Hi! I'm here to kind of make a suggestion and a bit of a plea for help. A group of us on the English Wikipedia are trying to relaunch the ambassador program, which became inactive. Previously this only focused on the classroom side of things and there has been a consensus that any relaunch should include GLAM, since there's definite need for ambassadors with this side of things as well. This could also be helpful when it comes to situations where an institution could benefit from having an on-site ambassador, but they're not quite ready for a WIR or anything quite so official. So far this is still in its opening, straggling stage and we're trying to make sure that everything is going to be covered. I think it'd be good for this to receive some sort of mention somewhere, since it'd be great to have some input from editors involved with GLAM and their help as well. Some of the things I've been looking for are things like identified noticeboards for GLAM - I can't see where there's really any place for people to ask questions akin to the Education noticeboard. The project page is here at present. Tokyogirl79 (talk) 08:39, 13 January 2016 (UTC)Reply

Hi Tokyogirl79, The best way is probably to send an e-mail to the GLAM mailing list or user can help on this page. Romaine (talk) 12:17, 13 January 2016 (UTC)Reply

irc #wikimedia-outreach

I tried to join the #wikimedia-outreach irc channel but it redirected me to #wikimedia instead. Is the channel active, and how do I join it? or does this page need to be updated? --mikeu talk 09:21, 31 January 2016 (UTC)Reply

Book:Encyclopedia of Conservation and Restoration

All,

Encyclopedia of Conservation and Restoration: Version 1.1

For the past 5 years or so I’ve been chipping away at a big idea: to create an Encyclopedia of Conservation and Restoration that is available to anyone in the world for free. I wanted this encyclopedia to be all encompassing, and to include many allied fields, also I wanted it to be easy to find, improve, and share. We first started by creating WikiProject Collections Care and then with the help from many interns, fellows, museum studies graduate students at both IUPUI and JHU, I present today Version 1.1 of this effort.

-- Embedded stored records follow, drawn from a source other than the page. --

Computed values

With DFT-PBEsol, we obtain for LaSe2Tl (R-3m) (same cell size and shape as SmTlSe2) a lowest Γ-point phonon frequency excluding acoustic modes (imaginary reported as negative) of 54.20 cm-1.
With DFT-PBEsol, we obtain for F4H2KTl (I422) a hole effective mass (harmonic mean over directions) of 0.953 m₀, a G_H of 10.99 GPa, a Hill-averaged Young's modulus of 29.34 GPa, an elastic modulus C11 of 44.64 GPa and an elastic modulus C12 of 26.09 GPa.
With DFT-r2SCAN, we obtain for CsSTeY (R3m) an E_f of -1.89 eV per atom.
With PET-MAD-S 1.6+D3(BJ) (machine-learned potential), we obtain for FI2Y (P63/mmc) a lowest Γ-point phonon frequency excluding acoustic modes (imaginary reported as negative) of 17.69 cm-1.
Calculations on Ta3PdZn2 (P4/mmm) with DFT-HSE06 yield a lowest Γ-point phonon frequency excluding acoustic modes (imaginary reported as negative) of 79.47 cm-1.
Calculations on O5SSrTa2 (Cm) with DFT-r2SCAN (remark: doubtful: the cell and its end members may not have kept one structure) yield a mixing energy relative to SrTa2O6 and SrTa2S6 in the P-31m structure of 8.853 meV atom⁻¹.
Calculations on InS2Y (P63/mmc) with DFT-PBEsol yield a static ε_r of 31.9.
Calculations on GaISe (C2/m) with vdW-DF3-opt1 yield a hole effective mass (harmonic mean over directions) of 0.449 m₀.
With SCAN, we obtain for Co2Si (Fm-3m) a density of states within about 0.2 eV of the Fermi energy of 1.180 states/eV per atom, an average Fermi velocity of 3.587 10⁵ m/s and a maximum site-projected spin moment of 0.000 μB.
In the lab, O3Se (tetragonal, P-421c) shows a density of 3.44 g/cm³ (298 K). With DFT-r2SCAN, we obtain for O3Se (Pnna) a mass density of 5.047 g/cm^3, an average nearest-neighbor distance of 1.784 angstrom, a unit-cell edge length a of 4.713 angstrom, a lattice parameter b of 4.533 angstrom, a c lattice constant of 7.821 angstrom and a mean bond length at the Se site for 6-fold coordination of 1.817 angstrom.
Calculations on CSiSnTi (R3m) with DFT-PBEsol yield a calculated energy gap of 0.00 eV.
With DFT-r2SCAN, we obtain for ordered Sn0.5Ge0.5 (P-3m1) a density of states within about 0.2 eV of the Fermi energy of 0.189 states/eV per atom and an average Fermi velocity of 4.439 10⁵ m/s.
With DFT-r2SCAN, we obtain for Ag2Pd3Zn (P4/mmm) a cell volume per atom of 15.3 Å³ per atom.
With DFT-PBEsol, we obtain for ordered Cd0.5Hg0.5InF5 (P-1) an electron effective mass m* of 0.46 m₀.
Calculations on Au5Pt (C2/m) with LDA (VWN) yield a calculated energy gap of 0.00 eV.
Calculations on Ca2Cu2Ga (C2/m) with HSE12s yield a cell volume per atom of 21.6 Å³ per atom.
Calculations on BaScAgS2Se (Cmcm) (at 1 GPa) with PET-OMAD-S (machine-learned potential) yield a cell volume per atom of 22.6 Å³ per atom.
Calculations on C6NbTa5 (P-3m1) with PET-OMat-S (machine-learned potential) (remark: without LO-TO splitting) yield a highest phonon wavenumber at q = 0 (without LO–TO splitting) of 653 cm-1.
With DFT-HSE06, we obtain for AgC2Cu2LiY4 (I4/mmm) a bulk modulus K of 84 GPa.
Calculations on Cs2H6KRh (Fm-3m) with DFT (LDA) yield an E_f of -0.46 eV per atom.
Calculations on HfIr2Zn (Fm-3m) with HISS yield a calculated energy gap of 0.00 eV.
Calculations on Ce2Fe3CoP4 (C222) with DFT-HSE06 (remark: doubtful) yield a density of states within about 0.4 eV of the Fermi energy of 0.425 states/eV per atom.
Calculations on Al2AsCuSe2 (I-4m2) with M05-2X yield a calculated energy gap of 4.44 eV.
With DFT-r2SCAN, we obtain for ordered Sr0.5Ca0.5Si2 (I-4m2) a density of states within about 0.2 eV of the Fermi energy of 0.271 states/eV per atom, a direction-averaged Drude plasma frequency of 3.877 eV, an in-plane Drude plasma frequency of 4.248 eV, a Drude ħω_p (c-axis component) of 3.003 eV, a product of resistivity and electron mean free path, averaged over directions of 23.14 10⁻¹⁶ Ω m² and a ρλ perpendicular to the c-axis of 19.88 10⁻¹⁶ Ω m².
With DFT (LDA), we obtain for HgO4S (Pmn21) a calculated E_g^dir of 1.678 eV.
With HISS, we obtain for ordered ZnSn0.5Si0.5As2 (I-42m) (under an applied pressure of 1.5 GPa) a calculated E_g^dir of 1.248 eV.
With DFT-HSE06, we obtain for ordered Cd0.25Zn0.75Se (P-4m2) ((110) biaxial strain, ε = +1.5%) (remark: without LO-TO splitting) a highest phonon wavenumber at q = 0 (without LO–TO splitting) of 230 cm-1.
With DFT-HSE06, we obtain for AgOSY (R-3m) a calculated E_g^dir of 2.082 eV.
Calculations on O3Rb (P21) with DFT-PBEsol yield a lowest Γ-point phonon frequency excluding acoustic modes (imaginary reported as negative) of -95.20 cm-1.
Calculations on CdMgPbSnTe4 (P2/m) with PET-MAD-S 1.6 (machine-learned potential) yield a cell volume per atom of 30.6 Å³ per atom.
In experiments on Ir3V (Pm-3m), the volume is 13.85 Å³/atom (diffraction). With DFT-HSE06, we obtain for L12 Ir3V a cell volume per atom of 13.6 Å³ per atom.
Experiment gives unstrained InP (F-43m) a band gap of 1.42 eV. With DFT-HSE06, we obtain for InP ((110) biaxial strain, ε = -1.5%) a calculated E_g^dir of 1.429 eV.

It is made entirely in Wikipedia and is available for download right now at this link:
Encyclopedia of Conservation and Restoration

As Version 1.1, this book has some great potential, but it really needs your help. Please look through it and consider what is missing, what’s working well, and what’s not. In general I believe the content is uneven, as many of the articles in it were also written by general Wikipedias interested in various parts of the topics. It needs more work to be broadly viable.

I decided to do this project in Wikipedia because it is one of the most visible web pages in the world, and when people search for a topic related to conservation and restoration I wanted them to be able to find accurate information that could help them make a good decision.

The vast majority of this work has been completed by my JHU Online Museum Studies graduate students, who for the past few years have written an article as part of the final project in my course, “Core Aspects of Conservation: A 21st Century Approach.”

I would particularly like to invite other allied graduate programs to consider using this project as a way to have other students work together on a globally significant effort. Have your students review this book, edit individual articles, or create new ones that you believe are missing.

Working together we could turn the Encyclopedia of Conservation and Restoration into a remarkable book that is used globally to great purpose. Some of the pages in this book have been translated to other languages, and there is certainly potentially to make it all available in other languages.

Thanks! --RichardMcCoy (talk) 01:03, 27 May 2016 (UTC)Reply

Replacing the Case Studies and Model Projects Pages

Hey All! I have recently been reviewing the case studies and project models of what we have represented on GLAM/Model projects and GLAM/Case studies. These examples, are not representative of the international community: and if I were someone who wanted to replicate or learn from those documentation portals, I wouldn't be able to find what I need.

Realizing this, I developed two new portals that better represent our model projects from the last half dozen years:

To create a single access point for this information, I propose that we replace both GLAM/Model projects and GLAM/Case studies with a draft I developed at User:Astinson_(WMF)/Draft. These pages are not done; I am sure I am missing many model projects (if you have one! Lets draft some!).

As with all things wiki, I don't expect these to be the final versions of these pages, but I wanted them to be representative of what we do now. I could use feedback on two questions:

  • What do you think of the single portal?
  • What feedback do you have? What is missing?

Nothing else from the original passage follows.